§ EXERCISE BRIEF
For each line below that contains the string "height", copy that line.

------

| formula | symmetry | system | functional | result |
|---|---|---|---|---|
| ordered Pt$_3$Ge$_{1.5}$Si$_{0.5}$ | Amm2 | (0 1 0)-oriented surface, 3.5 Å thin film | BEEF-vdW | VBM depth below vacuum 5.12 eV |
| TiSi$_4$C$_5$ | Cm | neutral C on the Si site (C$_{Si}$) (site 4 of 4), 30-atom supercell | r2SCAN | average nearest-neighbor outward relaxation at the defect site -0.216 angstrom; largest displacement of a host atom 0.234 angstrom |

Within HSE06 on r2SCAN geometries, an In atom (bonded to 6 O; 2.56 Å from the defect) at an O vacancy (charge +2; the missing O was bonded to 4 In and 1 Ga; nearest metals Ga at 2.2 Å, In at 2.2 Å, In at 2.4 Å, In at 2.5 Å and In at 2.6 Å) in In-Ga-O in the amorphous phase (In:Ga at. ratio 3:1) (remark: such values missed their lab check, which had only other elements; a learned potential made the glass; includes a lasting rearrangement of the glass) is found to have a ¹¹⁵In quadrupole coupling C_Q (eQV_zz/h) of -217 MHz.
Within LAK on r2SCAN geometries, an In atom (bonded to 5 O and 1 H; to 6 O without the defect; 2.23 Å from the defect) at an O vacancy holding one H (charge +1; as H on metal; the missing O was bonded to 2 In, 1 Ga and 1 Zn; nearest metals Ga at 2.0 Å, In at 2.3 Å, Zn at 2.3 Å, In at 2.4 Å and Zn at 3.3 Å) in amorphous form of InGaZnO$_4$ (remark: such values missed their lab check, which had only other elements; a learned potential made the glass) is found to have a ¹¹⁵In quadrupole coupling C_Q (eQV_zz/h) of 149 MHz.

DFT results

Q: What does r2SCAN+rVV10 with HSE06 band edges give for P63/mmc InGaO3(10-12) on Pn-3m SiC2N4(100)?
A: The barrier height for holes going from InGaO3 to SiC2N4 is -0.17 eV and the barrier height for electrons going from SiC2N4 to InGaO3 is -2.44 eV.

Task: estimate the r2SCAN+rVV10 with HSE06 band edges result for the tetragonal CdSiAs2(101)/tetragonal CdSnP2(101) heterointerface (remark: not checked against measurements).
Answer: barrier height for holes going from CdSiAs2 to CdSnP2 0.21 eV and barrier height for electrons going from CdSnP2 to CdSiAs2 0.47 eV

{"compound": "V-Fe-Al compound VFe2Al", "space_group": "Fm-3m", "method": "r2SCAN", "remark": "without LO-TO splitting", "highest Γ-point phonon frequency [1/cm]": 394}
{"compound": "Y6AuCd", "space_group": "Pm-3", "system": "at 6 GPa", "method": "PBEsol", "mean atomic volume [Å^3/atom]": 24.0}
{"compound": "VMoN2 (vanadium molybdenum nitride)", "space_group": "P-3m1", "method": "PBEsol", "mean atomic volume [Å^3/atom]": 9.1}
{"compound": "Sn3Ge8Si3", "space_group": "Cm", "system": "+2.25% uniaxial strain along [001], other dimensions held", "method": "SevenNet-0 (machine-learned potential)", "elastic strain energy [meV/atom]": 2.905, "axial stress under uniaxial loading (tensile positive) [GPa]": 1.621}
{"compound": "Pb4Sb2O", "space_group": "I4/mmm", "method": "PBEsol", "formation energy [eV atom⁻¹]": -0.24}
{"compound": "Co-Ag-Cu compound CoAgCu3", "space_group": "I4mm", "system": "+1.6% biaxial strain parallel to (001), zero out-of-plane strain", "method": "PET-OMat-S (machine-learned potential)", "elastic strain energy [meV/atom]": 5.706, "average in-plane stress (tensile positive) [GPa]": 4.256}
{"compound": "Nb-Mo compound NbMo", "space_group": "Cmmm", "method": "PBE", "mean atomic volume [Å^3/atom]": 16.8}
{"compound": "BaCaTi2O6 (barium calcium titanium oxide)", "space_group": "Amm2", "system": "+2% biaxial strain parallel to (001), zero out-of-plane strain", "method": "PBE", "calculated bandgap energy [eV]": 2.31}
Calculated properties

| Crystal | Space group | Method | Mean atomic volume [A^3/atom] | experimental value |
|---|---|---|---|---|
| Ra₃Ba | Pm-3m, #221 | DFT-r2SCAN | 72.4 | - |
| TeSe₅ | C2, #5 | optB86b-vdW | 26.5 | - |
| AgZn | Pnma, #62 | DFT-r2SCAN | 15.6 | AgZn (Pm-3m): volume = 15.72 Å³/atom (diffraction) |
| LiAgB₂ | R3m, #160 | DFT-PBEsol | 11.0 | - |
| SrBi₂O₄ | I4/mmm, #139 | DFT-HSE06 | 18.7 | - |
| Li₁₀Sc₃TeBr₁₇ | I-4c2, #120 | DFT-r2SCAN | 25.1 | - |
| Tl₂La₂SnTe₅ | Cm, #8 | r²SCAN+rVV10 | 36.1 | - |
| Cs₂CaSiO₄ | Pca2₁, #29 | DFT-r2SCAN | 19.5 | - |
| Li₂TaH₅ | R-3m, #166 | DFT-r2SCAN | 8.0 | - |
| CaCu₂Au₃ | P6/mmm, #191 | DFT-r2SCAN | 18.5 | - |
| NiTiS₂ | P3m1, #156 | DFT (LDA) | 14.6 | - |
| AuTiTe₅ | Cmcm, #63 | r²SCAN+rVV10 | 30.5 | - |
| PdAg₅CdIn | P4/mmm, #123 | DFT-r2SCAN | 17.7 | - |
| HfZrN | Cmmm | DFT-r2SCAN | 15.8 | - |
| K₃OBr | C2/m, #12 | vdW-DF-cx | 29.5 | - |
| KGe₃P | P3m1, #156 | DFT-r2SCAN | 24.9 | - |
| Mg7Ge4 | P-43m | DFT-r2SCAN | 23.2 | - |
| MgCu₂Si | P6₃/mmc, #194 | DFT-r2SCAN | 14.2 | - |
| BeSO4 | P-43n | r²SCAN+rVV10 | 14.2 | BeSO4 (I-4): volume = 11.59 Å³/atom (diffraction) |
| ordered Rb₀.₅Na₀.₅NbS₂ | P-3m1, #164 | DFT-r2SCAN | 19.5 | - |
| CaY₂O₃Te | P4₂/mnm, #136 | DFT-r2SCAN | 19.1 | - |
| Ca₃Ir₄Ga₄ | I-43m, #217 | DFT-r2SCAN | 20.1 | - |
| NaGaI₄ | I-4, #82 | r²SCAN+rVV10 | 43.4 | - |
| KTaN₂ | Pna2₁, #33 | DFT-r2SCAN | 18.5 | - |
| K₂NaCoF₆ | Immm, #71 | r²SCAN+U | 14.0 | - |
| Cs₄BaAs₂ | P4₂/mcm, #132 | r²SCAN+rVV10 | 42.4 | - |
| AcB₆ | Im-3m, #229 | DFT-r2SCAN | 10.2 | - |
| Cs₂NaSbF₆ | Fm-3m, #225 | r²SCAN+rVV10 | 18.2 | - |
| La3Mg2Ag3Cd | Amm2 | DFT-r2SCAN | 26.0 | - |
| CaGa2N2 | P63/mmc | DFT-HSE06 | 13.2 | - |
| CsGaOBr₂ | Pbcm, #57 | DFT-r2SCAN | 29.6 | - |
| NH₄InBr₂ | Pmm2, #25 | r²SCAN+rVV10 | 15.8 | - |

Simulation summary

Formula & Case & Method & Remark & Shortest Ru–Ru bond [angstrom] & Ru-Ru bond length (max) [angstrom] & Shortest Ru–C bond length to the adsorbate [angstrom] & d_max(Ru–C_ads) [angstrom] \\
\hline
bare Ru(0001) & surface Ru atom (bonded to 9 Ru, and to 2 C of the adsorbate; 0.1 Å below the adsorbate-free surface's top heavy atom; one of 3 alike) beside the adsorbed product of the step C5H5* → C5H4* + H* (earlier: Cp is adsorbed alone), coverage 0.99 per nm² & r2SCAN+rVV10 & the product may have lower forms & 2.54 & 2.74 & 2.10 & 2.37 \\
Simulation summary

FeNi3 (I4/mmm) / HSE06 hybrid DFT / computed VBM–CBM gap 0.00 eV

Computed values

crystal  symmetry  case  theory  surface energy γ [J/m2]
GaFe5(100) surface  Cmmm  thickness t = 3.9 Å  r2SCAN  2.19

First-principles data

Compound; Space group; Method; Result; measured
δ-tungsten mononitride; P-6m2; r2SCAN-L; average volume per atom 10.4 Å³/atom; volume = 10.23 Å³/atom (diffraction)
YSc2O4; Cmcm; HSEsol; average DOS within approximately ±0.4 eV of the Fermi level 0.123 states/eV per atom; -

DFT results

compound	symmetry	system	measured	method	result
trigonal InAl2P2As	#156	Ge_P (next to 4 Al), 1 in 8	-	DFT-PBEsol	lattice constant a 4.001 angstrom; cell parameter along the c axis 9.974 angstrom; mean dopant–neighbour distance over the 4 closest atoms 2.441 angstrom; relative change in mean atomic volume 0.981 %
NiPt	-	slab cut parallel to the (110) plane, about 12 Å thick ({100} on the underlying cubic axes)	-	DFT-PBE	lattice constant a 3.633 angstrom; b 3.840 angstrom; ⟨dNN⟩ 2.609 angstrom; z_max − z_min of the atomic positions 9.556 angstrom
Pb2SnS2Se	P3m1	under +1% of biaxial strain in the (0001) plane	-	DFT-PBE	lattice constant a 4.303 angstrom; cell parameter along the c axis 10.34 angstrom
trigonal CdHgTe2	#156	Al_Hg, 1 in 9	-	DFT-PBEsol	lattice constant a 4.613 angstrom; cell parameter along the c axis 7.462 angstrom; mean dopant–neighbour distance over the 4 closest atoms 2.655 angstrom; relative change in mean atomic volume -0.353 %
monoclinic GeSiN2O	#8	-	-	DFT-PBE	lattice constant a 5.688 angstrom; b 9.200 angstrom; cell parameter along the c axis 5.047 angstrom; theoretical density 3.640 g/cc; ⟨dNN⟩ 1.730 angstrom; β (conventional cell) 90.52 °
monoclinic LiAsSe2	#12	-	-	DFT-PBEsol	lattice constant a 7.695 angstrom; b 7.679 angstrom; cell parameter along the c axis 5.568 angstrom; theoretical density 4.848 g/cc; ⟨dNN⟩ 2.493 angstrom; β (conventional cell) 93.23 °
spinel MgRh2O4	#227	-	a = 8.5 Å (spinel, polycrystal)	DFT-PBE	lattice constant a 8.622 angstrom
rutile germanium(IV) oxide	-	-	a = 4.396 Å (298 K, X-ray powder diffraction)	DFT-PBEsol	lattice constant a 4.435 angstrom; cell parameter along the c axis 2.893 angstrom
rhombohedral TiVC2	#166	-	-	DFT-PBE	lattice constant a 2.995 angstrom; cell parameter along the c axis 14.72 angstrom; theoretical density 5.349 g/cc; ⟨dNN⟩ 2.108 angstrom; shortest interatomic distance d_min 2.095 angstrom
orthorhombic GeSi3O8	#65	Al_Ge, 1 in 4	-	DFT-PBE	lattice constant a 6.031 angstrom; b 6.104 angstrom; cell parameter along the c axis 5.489 angstrom; mean dopant–neighbour distance over the 6 closest atoms 1.887 angstrom; relative change in mean atomic volume -0.355 %
rocksalt yttrium monoantimonide	-	-	a = 6.165 Å (NaCl type)	DFT-PBEsol	lattice constant a 6.120 angstrom
tetragonal Ti2WAl9	#123	-	-	DFT-PBEsol	lattice constant a 3.965 angstrom; cell parameter along the c axis 11.67 angstrom
Cd5ZnSSe5	Pm	-	-	DFT-PBE	lattice constant a 7.448 angstrom; b 4.281 angstrom; cell parameter along the c axis 10.55 angstrom; β (conventional cell) 90.02 °
tetragonal LiFeP	#129	-	a = 3.696 Å (single crystal)	DFT-PBEsol	lattice constant a 3.648 angstrom; cell parameter along the c axis 5.824 angstrom; theoretical density 4.016 g/cc; ⟨dNN⟩ 2.327 angstrom; shortest interatomic distance d_min 2.189 angstrom
monoclinic Ge2Si	#12	-	-	DFT-r2SCAN	lattice constant a 20.51 angstrom; b 3.954 angstrom; cell parameter along the c axis 6.836 angstrom; β (conventional cell) 109.4 °
wurtz-stannite Li2CdSnS4	-	Cl_S (site 2 of 3), 1 in 16	-	DFT-PBE	lattice constant a 8.046 angstrom; b 7.151 angstrom; cell parameter along the c axis 6.598 angstrom; mean dopant–neighbour distance over the 4 closest atoms 2.622 angstrom; relative change in mean atomic volume 1.446 %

## Mn8Co10NiPd (I4/mmm, tetragonal)
DFT (PBEsol) results
magnetic moment per atom: 1.7 μ_B/atom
Calculated properties

Cs4CaCd3Cl12 in Im-3m | HSE06 hybrid DFT | bandgap calculated with spin–orbit coupling (SOC): 4.10 eV
scandium platinum antimonide ScPt6Sb in P4/mmm | HSE06 hybrid DFT | bandgap calculated with spin–orbit coupling (SOC): 0.00 eV
Hf2ZrCo2Pd2As4 in Pm | r2SCAN meta-GGA | bandgap calculated with spin–orbit coupling (SOC): 0.00 eV
AgSbSe2 in Cm | HSE06 hybrid DFT | bandgap calculated with spin–orbit coupling (SOC): 0.00 eV [experiment: AgSbSe2 (Fm-3m): band gap = 0.58 eV (298 K)]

Computed values

r²SCAN gives PdNiFe [No. 107] an interband ε2 averaged over 800–2500 nm of 37.
r²SCAN predicts that AlGaIr2Ca2 [No. 72] has an interband ε2 averaged over 800–2500 nm of 35.
r2SCAN+rVV10 gives Ba2AgAu3Sb4 [P-4m2] an interband ε2 averaged over 800–2500 nm of 18.
r²SCAN gives SnAgLu [No. 186] an interband ε2 averaged over 800–2500 nm of 12.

## (010)-oriented In2GaAlN4 surface in Cm, #8, 8.4 Å thick film
HSE06@PBE results
calculated band gap Eg: 1.82 eV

Simulation summary

[r2SCAN] Mg₃NiIr₂In₃ in P-62m: average Bader volume per Mg atom = 5.8 Å³, average Bader volume per Ni atom = 17.3 Å³, average Bader volume per Ir atom = 29.4 Å³, average Bader volume per In atom = 20.9 Å³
Computed values

When Ba2PdZn4Si3 (P-4m2) is calculated with r2SCAN, the (ρλ)_max (worst transport axis) is 86.4 ×10⁻¹⁶ Ω m².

DFT results

DFT-LDA predicts that potassium iron selenide (KFe4Se4) (Amm2, #38) (compare: mixture) has a DFT-LDA atomic volume of 19.65 Å³ per atom, a LDA formation energy of -0.444 eV per atom and a LDA max. site moment of 0.00 μ_B.
DFT-LDA gives Ru8B7P (Amm2) (compare: mixture) a DFT-LDA atomic volume of 10.16 Å³ per atom and a LDA formation energy of -0.354 eV per atom.
DFT-LDA gives Ba3MoO6 (P21/c) (compare: mixture) a DFT-LDA atomic volume of 16.00 Å³ per atom and a LDA formation energy of -2.902 eV per atom.
DFT-LDA predicts that Be2PdS3 (P42/mmc) (compare: mixture) has a DFT-LDA atomic volume of 15.11 Å³ per atom and a LDA formation energy of -0.891 eV per atom.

When Nb2AlC MAX phase in P63/mmc is calculated with r2SCANh, the heat of formation is -0.6 eV/atom.

When rhombohedral Bi2Te3 in R-3m is calculated with DFT (r2SCAN), the length of lattice vector a is 4.417 angstrom and the cell length c is 32.441 angstrom. In experiments on it, a = 4.383, c = 30.487 Å (tellurobismuthite, hexagonal axes).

PBE+D3(BJ) gives a sheet of Sb2S3 in R-3m (3 layers) a theoretical direct gap E_g,dir of 0.393 eV. When bulk Sb2S3 (Pnma) is measured, the smallest direct gap is 1.72 eV (single crystal, direct, optical absorption).

DFT-PBEsol gives a (010)-oriented YPb2VO6 surface in #38 (9.3 Å film) a theoretical direct gap E_g,dir of 2.532 eV.

vdW-DF gives a sheet of GaS in R-3m (2 layers) a theoretical direct gap E_g,dir of 2.342 eV. Measurements on GaS (3-layer polytype, R-3m) find a band gap of 2.55 eV (film, room-temperature photoluminescence).

non-SCC DFTB+LJ (tight binding) gives the (11-20) surface of w-BN in P63mc (7.7 Å film) a theoretical direct gap E_g,dir of 4.787 eV. Measurements on BN (hexagonal (h-BN), P63/mmc) find a smallest direct gap of 6.45 eV (film, doped, 300 K, photocurrent excitation spectroscopy).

Simulation summary

[r²SCAN+rVV10] P4/nmm AgLaOS(001) on Pmc21 InGaN2(100) [wurtzite (11-20)]: work per unit area to separate the interface into two free surfaces = 2.20 J/m2, minimum atom–atom distance between film and substrate = 2.16 Å, dipole potential step across the interface = -0.19 eV
[HSE06 with spin–orbit coupling] Cd₀.₅Zn₀.₅Se/Hg₀.₁₈₇₅Zn₀.₅₆₂₅Mg₀.₂₅Se heterostructure, pseudomorphic on InP(001): conduction band offset ΔEc (positive if lower in Cd0.5Zn0.5Se) = 0.044 eV, valence band offset ΔEv (positive if lower in Hg₀.₁₈₇₅Zn₀.₅₆₂₅Mg₀.₂₅Se) = 0.012 eV, theoretical band gap of Cd0.5Zn0.5Se = 1.751 eV, theoretical band gap of Hg₀.₁₈₇₅Zn₀.₅₆₂₅Mg₀.₂₅Se = 1.807 eV
[r²SCAN] interface between crystalline Au₃Ta and HfO₂, with 4.5 interfacial O atoms per nm² (remark: a learned potential made the glass; this method failed its lab check): metal gate effective work function = 5.420 eV
[r²SCAN+rVV10] trigonal Pr₂O₂S (011̄1) covered by rhombohedral In₆WO₁₂ (112̄0): work per unit area to separate the interface into two free surfaces = 1.20 J/m2, minimum atom–atom distance between film and substrate = 2.17 Å, dipole potential step across the interface = -0.56 eV
[r²SCAN] Ge (100) covered by VNi₂Ga: interfacial energy σ = 0.72 J/m2
[r²SCAN] interface between crystalline MoV and HfSiO₄, with 2 interfacial O atoms per nm² (remark: a learned potential made the glass; this method failed its lab check): metal gate effective work function = 4.217 eV
[HSE] TiSi(001)/Si(111) interface with W substituted for Ti, incorporated dose: 1.95x10^14 at/cm2 (remark: the contact is strongly strained; an idealized interface; the same calculation in r2SCAN failed its lab check): ΔE_seg (TiSi bulk → interface) = -0.26 eV
[r²SCAN+rVV10 with HSE06 band edges] 2D heterostructure PdSe₂/HfSe₂: conduction band offset ΔEc (positive if lower in HfSe₂) = 1.011 eV
[r²SCAN+rVV10] rhombohedral Al₂O₃ (0001) covered by triclinic In₄Sn₃O₁₂ (001): work per unit area to separate the interface into two free surfaces = 1.86 J/m2, minimum atom–atom distance between film and substrate = 1.77 Å, dipole potential step across the interface = 0.42 eV
[r²SCAN+rVV10] Pm-3m SrTiO3(110) on Ia-3 Y2O3(110): work per unit area to separate the interface into two free surfaces = 1.32 J/m2, minimum atom–atom distance between film and substrate = 2.18 Å, dipole potential step across the interface = 1.88 eV
[HSE06 with spin–orbit coupling] AlP₀.₁₂₅As₀.₈₇₅/Al₀.₈₇₅Ga₀.₁₂₅As₀.₈₁₂₅P₀.₁₈₇₅ heterostructure, pseudomorphic on In₀.₀₆₂₅Ga₀.₉₃₇₅As(001): conduction band offset ΔEc (positive if lower in AlP0.125As0.875) = 0.025 eV, valence band offset ΔEv (positive if lower in Al₀.₈₇₅Ga₀.₁₂₅As₀.₈₁₂₅P₀.₁₈₇₅) = -0.053 eV, theoretical band gap of AlP0.125As0.875 = 1.929 eV, theoretical band gap of Al₀.₈₇₅Ga₀.₁₂₅As₀.₈₁₂₅P₀.₁₈₇₅ = 1.901 eV
[r²SCAN+rVV10] cubic Co₂FeAl (110) covered by cubic Pd₃Sn (110): work per unit area to separate the interface into two free surfaces = 3.72 J/m2, minimum atom–atom distance between film and substrate = 2.48 Å, contact potential difference Φ(Pd₃Sn) − Φ(Co₂FeAl) = -0.54 eV
[r²SCAN+rVV10 with HSE06 band edges] tetragonal TeO₂ (110)/trigonal La₂O₃ (0001): valence band offset ΔEv (positive if lower in La₂O₃) = 0.01 eV, conduction band offset ΔEc (positive if lower in La₂O₃) = -1.14 eV
[HSE06 with spin–orbit coupling] In0.625Ga0.375As0.875Sb0.125/In0.6875Al0.3125As0.4375Sb0.5625 on GaSb(001): conduction band offset ΔEc (positive if lower in In₀.₆₂₅Ga₀.₃₇₅As₀.₈₇₅Sb₀.₁₂₅) = 0.653 eV, valence band offset ΔEv (positive if lower in In₀.₆₈₇₅Al₀.₃₁₂₅As₀.₄₃₇₅Sb₀.₅₆₂₅) = -0.137 eV, theoretical band gap of In₀.₆₂₅Ga₀.₃₇₅As₀.₈₇₅Sb₀.₁₂₅ = 0.106 eV, theoretical band gap of In₀.₆₈₇₅Al₀.₃₁₂₅As₀.₄₃₇₅Sb₀.₅₆₂₅ = 0.622 eV
[r²SCAN] InGaP₂ (001) covered by LaRh₂: interfacial energy σ = -0.50 J/m2
[r²SCAN+rVV10] tetragonal NbO₂ (101) covered by orthorhombic BaPd (010): minimum atom–atom distance between film and substrate = 2.58 Å, dipole potential step across the interface = -1.37 eV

First-principles data

formula  system  method  remark  shortest bond length O-Zr [Å]  longest bond length O-Zr [Å]  bond length O-Si (to the adsorbate) [Å]
pristine (-111) facet of m-ZrO2  surface O atom (bonded to 2 Zr, and to Si of the adsorbate; 0.1 Å above the adsorbate-free surface's top heavy atom) beside reacted SiF4 (split into F3Si (on O and Zr) and F (on Zr)), areal coverage of 0.75 per square nanometer  r2SCAN+rVV10  other products may be lower  2.24  2.28  1.59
CsLuCl2Br2 [R3m, rhombohedral], under 0.5 GPa | r2SCAN | volumetric strain -1.903 %
CClN [I4mm, tetragonal], under 3 GPa | HSE06+D3 | volumetric strain -22.96 %
RuAgF6 [P-31c], at 10 GPa | HSE06 | volumetric strain -29.87 %
NbMoS4 [R3m], at 4.5 GPa | r2SCAN+D3(BJ) | volumetric strain -6.977 %
C3I3N3 [R-3c, rhombohedral], under 1.5 GPa | HSE06+D3 | volumetric strain -12.71 %
I [I4/mmm], at 2 GPa | r2SCAN+D3(BJ) | volumetric strain -8.944 %
ordered In0.625Ga0.375Te0.5Se0.5 [P3m1, trigonal], under 2 GPa | HSE06+D3 | volumetric strain -7.301 %
intermetallic TaMo8 [I4/mmm, tetragonal], under 1.5 GPa | r2SCAN | volumetric strain -0.560 %
BaF2 [P63/mmc], at 12 GPa | r2SCAN | volumetric strain -12.59 %
strontium tin zirconium oxide (SrSnZr2O6) [R3, rhombohedral], under 8 GPa | HSE06 | volumetric strain -15.53 %
InS [P63/mmc], at 8 GPa | HSE06+D3 | volumetric strain -16.17 %
titanium gallium nitride (Ti5Ga2N3) [R-3m, rhombohedral], under 2 GPa | r2SCAN | volumetric strain -1.064 %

We ran revPBE+D3(BJ) on InGa$_3$Te$_2$Se$_2$ (space group P3m1, trigonal) and found that its calculated widest DOS gap near the Fermi level E$_F$ is 0.482 eV and its calculated ε(lowest unoccupied) − ε(highest occupied) is 0.482 eV.
When a free-standing 2D crystal of Ga$_2$TeSe (space group P-3m1, trigonal) (3 layers) is calculated with PBE+D3(BJ), the calculated energy band gap is 0.73 eV. Experiment gives GaTe0.5Se0.5 (alloy, monoclinic, C2/m) a band gap of 1.8 eV (nanostructure, photoluminescence).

Simulation summary

PBE predicts that Ba1 Hf2 O6 Pb1 (P4/mmm, No. 123) (-1.6% biaxial strain in the (001) plane) has an average volume per atom of 14 A^3/atom.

------

§ WORKED SOLUTION
A: The barrier height for holes going from InGaO3 to SiC2N4 is -0.17 eV and the barrier height for electrons going from SiC2N4 to InGaO3 is -2.44 eV.
Answer: barrier height for holes going from CdSiAs2 to CdSnP2 0.21 eV and barrier height for electrons going from CdSnP2 to CdSiAs2 0.47 eV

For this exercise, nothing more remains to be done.